[erlang-questions] Fourth draft of EEP 44 - Additional preprocessor directives

Richard A. O'Keefe ok@REDACTED
Mon Nov 2 04:13:38 CET 2015

I am still unhappy that we cannot conditionally
select *clauses*.  I do know that it is possible to do

-define(WANTED, true).
-define(WANTED, false).
f(...) when ?WANTED

*But* as EEP 44 reminds us,

"There is one thing a preprocessor, and only a preprocessor
 can do: skip code that is not syntactically correct
 (for example, code that uses the map syntax)."

In fact this proposal *still* does not give us a way to
skip one or more clauses that *would* be syntactically
incorrect in some context.

There is a very simple change to Erlang that would make
this possible:  allow '.' between function clauses as
well as ';'.

That would also enable us to paste a function together
out of pieces held in separate files:

% Define f/3

That aside, I think this draft is pretty good.

I don't quite buy the argument against 'supported':

   Perhaps. It seems that for this to work the list
   of supported feature names accepted by supported
   must be carefully maintained and documented for each
   release.  The users must then look up the appropriate
   feature name to use. It may also not be obvious how
   to name minor changes to the type specification
   syntax or to the language itself. The resulting code
   may not be any easier to understand than a test
   against a release number.

Considering the needs of the *writer*, ?OTP_RELEASE is
easier than 'supported'.  The list of features supported
by each release "must be carefully maintained and
documented for each release" *anyway*.

But considering the needs of the *maintainer*, if I
see just
 -if(OTP_RELEASE > 20).
then I have no clue about *why* that test is there.
I have to search the documentation (and let us hope tha/*fenv
there _is_ a documentation file listing all and only the
things that you might use OTP_RELEASE for) and then guess
which of perhaps ten reasons is the correct one.

Amongst other things, since features do sometimes go
away, I am left with no clue about whether I ought to
replace that by
 -if(OTP_RELEASE > 20 andalso OTP_RELEASE < 25).

I think I can confidently say that an -if using names
*will* be easier to understand than one using OTP_RELEASE.

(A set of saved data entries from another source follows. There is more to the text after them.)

compound, space group, system, expt., theory, remark, result
AgCr2Te4(311) surface, Fd-3m, -, -, RPBE, -, adsorption energy of COOH by RPBE 0.17 eV; adsorption energy of HCOO by RPBE -1.03 eV; adsorption energy of COOH less that of HCOO by RPBE 1.198 eV
TiTa8(101) surface, I4/mmm, -, -, DFT-PBEsol, -, work function 3.89 eV
KErTe2, R-3m, -, -, G0W0 with the Bethe-Salpeter equation (from r2SCAN), 4f levels left out, energy of the lowest direct exciton by G0W0 and the Bethe-Salpeter equation 3.44 eV; theoretical binding energy of the exciton that the optical gap counts 0.39 eV
AlRu2O6, P321, -, -, DFT-r2SCAN, -, elongation of the equilibrium shape 1; flatness of the equilibrium shape 1.04; mean surface energy of the equilibrium shape 1.51 J/m²; formation energy of a 5 nm particle -1.583 eV per atom; sphericity of the equilibrium shape 0.94; share of the equilibrium shape on {0001} 0.3 %
NiPt3Si4, P2_1/m, -, -, DFT-r2SCAN, -, elongation of the equilibrium shape 1.09; flatness of the equilibrium shape 1.08; share of the equilibrium shape on its main form of face 19 %; mean surface energy of the equilibrium shape 1.397 J/m²; formation energy of a 5 nm particle -0.476 eV per atom; sphericity of the equilibrium shape 0.95
ordered Na2Se0.5S0.5(112) surface, P4/mmm, -, -, r2SCAN+rVV10, -, surface energy 0.49 J/m2
YSi2, Cmcm, (010) surface, -, DFT-r2SCAN, -, surface energy 0.94 J/m2
GdCd2Sn, I4/mmm, -, -, DFT-r2SCAN, -, formation energy -0.18 eV/atom
SrAlSiN3, P2_1, -, -, DFT-r2SCAN, -, bulk modulus 172 GPa
InSnTe, R-3m, (0001) surface, -, r2SCAN+rVV10, -, surface energy 0.12 J/m2
Hf3CN2, Immm, -, -, DFT-r2SCAN, -, magnetic moment 0.00 μB/atom
Zn4O(AsO4)2, P2_1/c, -, volume 11.92 Å³/atom (diffraction), r2SCAN+rVV10, -, volume 11.8 Å³/atom
KCu4Sb2, R-3m, -, -, DFT-PBEsol, -, volume 20.2 Å³/atom
zirconium trisulphide (ZrS3), P2_1/m, -, -, r2SCAN+D4, -, magnetic moment 0.00 μB/atom
Ti63Al, Fmm2, -, -, DFT-r2SCAN, -, volume 17.3 Å³/atom
ScHf3N, Pmn2_1, -, -, DFT-PBEsol, -, formation energy -0.80 eV/atom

{"compound": "monoclinic AgCuSnSe₃", "space_group": "Cm", "method": "PBEsol", "enthalpy of formation [eV/atom]": -0.23}
{"compound": "monoclinic ordered Sn₀.₁₂₅Si₀.₈₇₅C", "space_group": "Cm", "method": "SevenNet-l3i5+D3(BJ) (machine-learned potential)", "enthalpy of formation [eV/atom]": -0.12}
{"compound": "monoclinic ordered Sn₂.₅Ge₀.₅N₄", "space_group": "Pm", "method": "PET-OMAD-S (machine-learned potential)", "enthalpy of formation [eV/atom]": 0.16}
{"compound": "triclinic Re₃Te₂Se₂Br", "space_group": "P-1", "method": "PBE", "remark": "doubtful: it includes the strain energy of another functional's geometry", "enthalpy of formation [eV/atom]": -0.30}
{"compound": "rhombohedral TaNb₅N₆", "space_group": "R32", "method": "revPBE", "remark": "doubtful: it includes the strain energy of another functional's geometry", "enthalpy of formation [eV/atom]": -1.01}
{"compound": "vulcanite (copper monotelluride)", "system": "2D sheet, layer number N = 1", "method": "PET-MAD-S 1.6 (machine-learned potential)", "remark": "doubtful: it includes the strain energy of another functional's geometry", "enthalpy of formation [eV/atom]": -0.07}
{"compound": "hexagonal SrAgAs", "space_group": "P6₃/mmc", "method": "LDA", "enthalpy of formation [eV/atom]": -0.83}
{"compound": "trigonal Y₃Sc₂AlN₆", "space_group": "P3m1", "method": "LDA", "remark": "doubtful: it includes the strain energy of another functional's geometry", "enthalpy of formation [eV/atom]": -2.23}
{"compound": "orthorhombic Mg₃PSb", "space_group": "Cmme", "method": "PET-OMAD-S (machine-learned potential)", "enthalpy of formation [eV/atom]": -0.36}
{"compound": "GaAlAsSb", "space_group": "R3m", "method": "PBE", "enthalpy of formation [eV/atom]": -0.23}
{"compound": "Ru3RhCo2Al6", "space_group": "P2/m", "method": "MACE-MPA-0 (machine-learned potential)", "enthalpy of formation [eV/atom]": -0.72}
{"compound": "tetragonal CaPd₂As₂", "space_group": "I4/mmm", "method": "MACE-MPA-0 (machine-learned potential)", "enthalpy of formation [eV/atom]": -0.75}
{"compound": "orthorhombic MoReS₄", "space_group": "Pmma", "method": "vdW-DF2", "enthalpy of formation [eV/atom]": -0.73}
{"compound": "hexagonal WMoSe₂Te₂", "space_group": "P-6m2", "method": "PBEsol", "remark": "doubtful: it includes the strain energy of another functional's geometry", "enthalpy of formation [eV/atom]": -0.42}
{"compound": "hexagonal YPdAl", "space_group": "P-62m", "method": "r²SCAN+rVV10", "enthalpy of formation [eV/atom]": -0.91}
{"compound": "tetragonal TiRu₂Cu", "space_group": "P4/mmm", "method": "PBEsol", "enthalpy of formation [eV/atom]": -0.12}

I do accept that 'supported' is something that can well be
added in a later EEP, and I would not take the clunkiness
of OTP_RELEASE as a show-stopper.  But the documentation
should insist that anyone using OTP_RELEASE write an
explicit comment clearly stating what they are really
testing for.

Let me give you an analogy.  In the support code for my
Smalltalk system, there are tests for __APPLE__, __OpenBSD__,
__linux, and __Solaris.  I'll spare you the details, but

- common functions in different headers or even lacking headers
- common features requiring DIFFERENT feature-test macros to
  get them
- no better way to discover what you need to do than testing
  which system it is.

As a result, #ifdef __APPLE__ could really be asking at least
four different questions.  It's usually pretty clear which,
but I see I'm going to have to improve my internal documentation.

Yes, I know that this is exactly the kind of thing that
configure and friends exist to solve, but if you're trying to
keep GNU stuff out of your program, what can you do?

I'm saying that using OTP_RELEASE is just as confusing as
using __APPLE__.

There is a way to test if a *header* exists (is_header/1),
which looks in the header search path.
There is a way to test if a (compiled) *module* exists
(is_module/1), which looks in the module search path.
I am convinced that these are good ideas.  If only C had them!

But there is no way to test if a *data file* exists.